Mercator School of Management

Dean Prof. Dr. Peter Anker
Dean Prof. Dr. Peter Anker

The Mercator School of Management (MSM) has 19 professors and just under 65 research assistants, making it a medium-sized faculty by national standards, and its focus as a business school is on business administration. The MSM meets its regional and social responsibility by contributing to economic development with an extensive range of educational offerings tailored to its target groups and with research on academic and social issues.

The MSM has established a clear profile in both content and organisation by creating four departments which correspond to areas of research and professional fields. They are Accounting and ­Finance, Technology and Operations Management, and Management and Marketing in business administration, with economics and regional studies expertise now combined in the Managerial Economics department. The MSM has also set up an advisory board of leading representatives from regional and national business to support it in teaching, research and administration.

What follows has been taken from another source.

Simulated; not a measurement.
{"material": "amorphous Sn₆₅In₂₁Ga₉Zn₅ oxide", "family": "amorphous oxide semiconductors", "design": {"base": "Sn", "second": "Zn", "second_percent": 5, "third": "Ga", "third_percent": 9, "fourth": "In", "fourth_percent": 21}, "nominal_atomic_percent": {"Ga": 3.21, "In": 7.5, "O": 64.29, "Sn": 23.21, "Zn": 1.79}, "method": "One cell of this glass, which learned potentials quenched from the melt and DFT then relaxed. One cell's values scatter about the glass's. Springs kept the hot anions from pairing. So fast a quench leaves more disorder than a real glass has, and the composition may really crystallise or unmix. VASP then calculated the cells in r²SCAN+rVV10 at one k-point, without spin. A cell counts as relaxed if no force is over 0.15 eV/Å. A learned potential proposes how the ions follow a strain or a field, and directions in which it slides are pinned. That can leave one cell's modulus a fifth too high. The moduli are Voigt's averages, an upper bound. Neighbours are counted within 1.32 times the cation's usual distance to its three nearest anions, and their means are over the cations. The mean bond length averages each kind of bond's median. The formation energy is from the elements' crystals and molecules, whose runs had their own cutoff and k-meshes, with no correction. The electrons' responses are plain r²SCAN's. The spectrum is of independent electrons on a finer mesh, with the empty bands raised by HSE06's shift. Tauc's line is fitted where α is 30,000 to 200,000 per cm, and no gap is given where it ends well below the cells' lowest transitions. The index is at 633 nm, from ε∞ in a finite field, with that spectrum's dispersion.", "check_against_measurements": {"summary": "Against measurements on dense films and bulk glasses of oxides and oxynitrides, this method's mean error, and its root-mean-square error in a change, were: density 1% low and 5% (45 cases); Young's modulus 18% low and 21% (29 cases); index 1% high and 3% (34 cases); dielectric constant κ 3% low and 37% (76 cases); Tauc gap 13% low and 23% (31 cases, and 1 with no value). Over amorphous materials of all sorts, they were 1% high and 2% for 50 bond lengths, and 1% high and 13% for 53 coordination numbers. No formation energy or thermal conductivity was compared.", "properties": {"density": {"bar": "met", "least_change_taken_as_resolved": "12%"}, "Young's modulus": {"bar": "missed, with an error in a change of 21% (23% among films), against a bar of 11% and 64% for predicting no change", "least_change_taken_as_resolved": "26%"}, "refractive index": {"bar": "missed, with an error in a change of 4.1% among films, against a bar of 3.5% and 19% for predicting no change", "least_change_taken_as_resolved": "7%"}, "dielectric constant κ": {"bar": "missed, with an error in a change of 37% (45% among films), against a bar of 15% and 90% for predicting no change", "least_change_taken_as_resolved": "57%"}, "mean bond length": {"bar": "missed, with an error in a change of 2.7% among films, against a bar of 2% and 22% for predicting no change", "least_change_taken_as_resolved": "4%"}, "mean coordination number": {"bar": "missed, with an error in a change of 13% (15% among films), against a bar of 10% and 69% for predicting no change", "least_change_taken_as_resolved": "17%"}}}, "atoms_in_the_cell": {"Ga": 3, "In": 7, "O": 63, "Sn": 23, "Zn": 2}, "density_g_per_cm3": 6.522, "youngs_modulus_gpa": 131.475, "mean_coordination": 5.743, "mean_bond_length_angstrom": 2.073, "formation_energy_ev_per_atom": -1.763, "static_dielectric_constant": 14.34, "bulk_modulus_gpa": 114.889, "shear_modulus_gpa": 50.209, "hse06_gap_between_levels_at_gamma_ev": 2.345, "failures": [], "structure_from_the_learned_potential": {"cubic_cell_side_angstrom": 10.764, "positions_angstrom": {"Ga": [[2.102, 8.98, 6.531], [5.214, 4.552, 9.108], [6.227, 2.891, 1.273]], "In": [[6.592, 6.353, 5.767], [10.234, 6.435, 3.783], [4.668, 7.671, 8.562], [4.889, 1.416, 7.449], [5.507, 8.174, 1.641], [2.111, 9.635, 9.891], [9.699, 3.98, 6.189]], "O": [[10.134, 1.294, 0.777], [4.722, 1.532, 1.005], [0.297, 2.239, 6.578], [8.118, 1.542, 2.6], [8.449, 4.421, 7.77], [5.787, 6.016, 1.72], [2.196, 4.971, 0.317], [2.334, 7.643, 4.918], [6.577, 10.122, 1.242], [7.868, 4.054, 1.946], [1.784, 9.697, 1.202], [6.029, 0.435, 9.027], [5.745, 2.907, 3.073], [7.073, 8.289, 5.127], [3.455, 0.57, 9.647], [3.276, 4.469, 2.799], [3.491, 7.364, 1.645], [8.451, 10.068, 9.86], [8.126, 7.201, 10.479], [9.505, 7.115, 8.269], [0.862, 10.443, 6.4], [8.262, 1.225, 7.609], [1.499, 10.168, 3.667], [9.441, 9.947, 2.133], [0.713, 7.723, 6.915], [5.927, 10.496, 6.651], [4.483, 9.02, 3.339], [2.865, 2.054, 3.927], [9.762, 2.349, 9.179], [0.774, 7.571, 10.14], [2.931, 1.678, 6.809], [5.975, 2.994, 8.351], [4.753, 7.651, 6.281], [9.581, 6.309, 1.816], [10.457, 4.454, 4.243], [9.841, 8.408, 4.444], [7.258, 4.691, 10.084], [2.826, 6.235, 7.813], [3.608, 3.595, 8.719], [0.618, 4.79, 7.24], [4.588, 8.85, 10.512], [0.23, 1.798, 3.428], [7.414, 7.701, 2.444], [5.417, 2.29, 5.523], [2.982, 8.899, 8.172], [1.097, 7.007, 2.582], [6.791, 10.535, 4.107], [2.833, 4.236, 5.735], [4.68, 6.131, 9.959], [3.374, 10.098, 5.613], [5.0, 5.373, 4.889], [0.04, 3.946, 1.653], [8.783, 6.199, 5.655], [4.839, 3.807, 0.259], [0.24, 10.195, 9.16], [6.818, 8.139, 8.194], [1.815, 2.064, 1.034], [6.048, 5.74, 7.733], [1.525, 2.457, 9.255], [7.359, 2.006, 0.036], [9.069, 9.746, 7.017], [10.642, 5.052, 9.941], [8.396, 2.933, 4.819]], "Sn": [[3.288, 2.426, 10.46], [1.971, 0.823, 5.176], [0.58, 6.042, 0.846], [10.303, 0.701, 7.776], [6.894, 1.753, 4.263], [2.478, 8.48, 2.967], [5.244, 9.36, 5.179], [0.835, 6.343, 8.466], [1.998, 3.325, 7.449], [8.309, 0.369, 0.828], [3.347, 6.188, 5.857], [0.571, 0.305, 2.08], [7.371, 10.094, 8.071], [9.42, 3.118, 2.999], [3.951, 5.494, 1.094], [4.237, 3.514, 4.322], [5.152, 10.722, 10.693], [8.169, 9.137, 3.525], [9.553, 7.961, 6.402], [7.843, 2.837, 8.932], [0.193, 3.009, 10.616], [7.765, 6.189, 8.774], [7.714, 5.905, 1.182]], "Zn": [[9.703, 8.587, 9.82], [1.749, 3.211, 2.679]]}}, "structure_relaxed_by_dft": {"cubic_cell_side_angstrom": 10.752, "positions_angstrom": {"Ga": [[2.105, 8.972, 6.516], [5.217, 4.544, 9.099], [6.222, 2.892, 1.275]], "In": [[6.587, 6.353, 5.766], [10.228, 6.426, 3.784], [4.665, 7.661, 8.556], [4.872, 1.414, 7.441], [5.497, 8.162, 1.629], [2.111, 9.615, 9.879], [9.685, 3.976, 6.182]], "O": [[10.127, 1.29, 0.771], [4.71, 1.524, 1.02], [0.288, 2.239, 6.57], [8.104, 1.54, 2.598], [8.437, 4.424, 7.764], [5.78, 6.0, 1.731], [2.193, 4.961, 0.304], [2.343, 7.631, 4.9], [6.573, 10.106, 1.238], [7.864, 4.056, 1.954], [1.784, 9.684, 1.195], [6.016, 0.427, 9.019], [5.735, 2.905, 3.076], [7.052, 8.277, 5.102], [3.441, 0.574, 9.639], [3.268, 4.469, 2.791], [3.479, 7.36, 1.629], [8.442, 10.063, 9.846], [8.117, 7.201, 10.469], [9.507, 7.109, 8.262], [0.843, 10.424, 6.381], [8.251, 1.228, 7.589], [1.498, 10.157, 3.661], [9.441, 9.933, 2.13], [0.724, 7.695, 6.892], [5.92, 10.485, 6.64], [4.473, 9.015, 3.326], [2.865, 2.051, 3.923], [9.749, 2.344, 9.173], [0.784, 7.565, 10.137], [2.914, 1.672, 6.8], [5.975, 2.981, 8.336], [4.742, 7.648, 6.276], [9.568, 6.3, 1.818], [10.46, 4.443, 4.238], [9.831, 8.406, 4.435], [7.25, 4.689, 10.079], [2.829, 6.206, 7.814], [3.61, 3.579, 8.702], [0.608, 4.784, 7.24], [4.585, 8.838, 10.492], [0.216, 1.783, 3.435], [7.408, 7.693, 2.433], [5.406, 2.295, 5.526], [2.979, 8.884, 8.163], [1.1, 6.995, 2.584], [6.782, 10.53, 4.1], [2.821, 4.234, 5.725], [4.677, 6.131, 9.957], [3.374, 10.104, 5.601], [5.0, 5.364, 4.886], [0.035, 3.939, 1.653], [8.778, 6.193, 5.646], [4.832, 3.8, 0.258], [0.246, 10.178, 9.137], [6.817, 8.125, 8.177], [1.812, 2.054, 1.043], [6.037, 5.742, 7.729], [1.521, 2.459, 9.246], [7.355, 2.007, 0.036], [9.052, 9.74, 6.989], [10.621, 5.045, 9.935], [8.386, 2.928, 4.824]], "Sn": [[3.284, 2.426, 10.455], [1.958, 0.823, 5.167], [0.576, 6.034, 0.851], [10.29, 0.696, 7.758], [6.882, 1.756, 4.268], [2.474, 8.473, 2.959], [5.235, 9.356, 5.166], [0.838, 6.337, 8.462], [1.993, 3.324, 7.44], [8.303, 0.367, 0.826], [3.344, 6.181, 5.856], [0.579, 0.306, 2.072], [7.361, 10.083, 8.055], [9.408, 3.113, 2.999], [3.945, 5.49, 1.093], [4.23, 3.514, 4.318], [5.141, 10.713, 10.685], [8.16, 9.126, 3.516], [9.557, 7.956, 6.396], [7.838, 2.837, 8.922], [0.192, 3.003, 10.607], [7.764, 6.186, 8.767], [7.704, 5.905, 1.184]], "Zn": [[9.695, 8.578, 9.816], [1.738, 3.21, 2.691]]}}, "run_times": ["melt and quench on the learned potential PET-MAD-S 1.6 (with VASP's single points, to correct its pressure), 6 runs (98 to 103 atoms): 2,033 to 4,518 s each on 16 vCPUs (AMD EPYC, Intel Xeon).", "r²SCAN+rVV10 relaxation in VASP, 6 runs (98 to 103 atoms): 761 to 3,738 s each on 16 vCPUs (AMD EPYC, Intel Xeon).", "r²SCAN response to a field in VASP, 4 runs (98 to 101 atoms): 1,260 to 3,021 s each on 16 vCPUs (AMD EPYC, Intel Xeon).", "r²SCAN+rVV10 force constants in VASP, 4 runs (98 to 101 atoms): 1,374 to 2,293 s each on 16 vCPUs (AMD EPYC, Intel Xeon).", "r²SCAN+rVV10 elastic constants in VASP, 6 runs (98 to 103 atoms): 2,222 to 3,362 s each on 16 vCPUs (AMD EPYC, Intel Xeon).", "HSE06 levels in VASP, 4 runs (98 to 101 atoms): 219 to 424 s each on 16 vCPUs (AMD EPYC, Intel Xeon).", "r²SCAN optical spectrum in VASP, 4 runs (98 to 101 atoms): 1,421 to 2,327 s each on 16 vCPUs (AMD EPYC)."]}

The MSM sees applied work as its primary commitment – accompanied by basic research. The departments all have their own particular concentrations within this framework. The advances made by the MSM in basic research over the past few years have been considerable, however, which is reflected in the significant rise in its international publications in A+/A journals, increased participation in prestigious international conferences, greater international and institutional research networking, and acquisition of external funding from the DFG.

The continued importance of the applied nature of its research projects is apparent above all from diverse and long-standing cooperation between the MSM and partners from business and politics. The number of EU and BMBF projects, contract research in the private sector, and regular organisation of conferences and workshops are clear indicators of its success in this particular respect.

Another area of central importance to all the departments is the transfer of applied research results into practice and scientific findings into teaching. The MSM remains committed to the unity of research and teaching. The element binding all four departments is their interdiscip­linary cooperation with the other faculties at our University, in the course of which special ties have been established with Computer Science, Mathematics, Humanities, and Engineering.